I recently tried out netbeans for the first time in a long time, and it has gotten much better, but it isn't quite there either. The GUI editor is nice, but the java editor needs some more work.. I put this on par with Eclipse, but if you are doing GUI work, I would pick netbeans.
It is true, you get what you pay for. Try out intelliJ's free trial and if you like it, and you have the cash, buy it, intelliJ will pay for itself in the long run. If you are strapped for cash, use one of the free editors to write the next killer app, and make yourself some fat cash to buy yourself a nice new intelliJ license.

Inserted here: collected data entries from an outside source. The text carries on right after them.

Estimated by a model fitted to DFT

estimated HSE06 hybrid DFT predicts that a Ge–K defect pair (Ge_Si–K_C) in 4H-silicon carbide has a pairing energy (energy released on pairing) for (Ge_Si-K_C)⁺ from Ge_Si⁰ + K_C⁺ of 0.37 eV.

ML-HSE06 hybrid DFT predicts that Ge on Si's site next to a vacancy of Si in diamond cubic Si [Fd-3m] has a pairing energy (energy released on pairing) for (Ge_Si-V_Si)⁰ from Ge_Si⁰ + V_Si⁰ of 0.43 eV.

ML-predicted HSE06 hybrid DFT gives a Fe–Cu defect pair (Fe_In–Cu_i) in bixbyite indium oxide a pairing energy (energy released on pairing) for neutral defects of 1.14 eV.

surrogate HSE06 hybrid DFT predicts that Nb on Ti's site next to Re on Ti's site in anatase TiO2 [I41/amd] has a pairing energy (energy released on pairing) for (Nb_Ti-Re_Ti)⁺ from Nb_Ti⁺ + Re_Ti⁰ of 0 eV.

estimated HSE06 hybrid DFT gives a Li–Sn defect pair (Li_Ga–Sn_Ga) in gallium arsenide a pairing energy (energy released on pairing) for (Li_Ga-Sn_Ga)⁻ from Li_Ga²⁻ + Sn_Ga⁺ of 0.6 eV.

surrogate HSE06 hybrid DFT predicts that a Ga–Li defect pair (Ga_Si–Li_Zr) in zircon-type ZrSiO4 has a pairing energy (energy released on pairing) for (Ga_Si-Li_Zr)⁰ from Ga_Si⁰ + Li_Zr⁰ of 0.9 eV.

ML-estimated HSE06 hybrid DFT predicts that Ta on Al's site next to Zr on La's site in rhombohedral LaAlO3 [R-3c] has a pairing energy (energy released on pairing) for (Ta_Al-Zr_La)⁻ from Ta_Al⁰ + Zr_La⁰ + e⁻ of 0.64 eV.

surrogate HSE06 hybrid DFT gives an O–Co defect pair (O_F–Co_i) in fluorite calcium fluoride a pairing energy (energy released on pairing) for neutral defects of 3.97 eV.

People will probably think I'm lieing, but I don't care. My IDE of choice is and will probably always be VIM. I have tried many IDE's and they all have something nice to offer, but I just can't get past the power of VIM. I can write code so much faster in VIM than I can with any other IDE. I often keep an IDE around for debugging though. The scripting capabilities of VIM, while not as robust as Emacs, are quite extensive and powerful such that you can build scripts to handle most repetitive tasks.
Ideally, it would be nice to run VIM inside of Eclipse or IntelliJ as my editor. Is there such a thing? That could definitely coerce me into using an IDE. I've thought about writing something like this as a plugin for Eclipse but have not bothered to do so. Let me know if anyone knows of such a thing.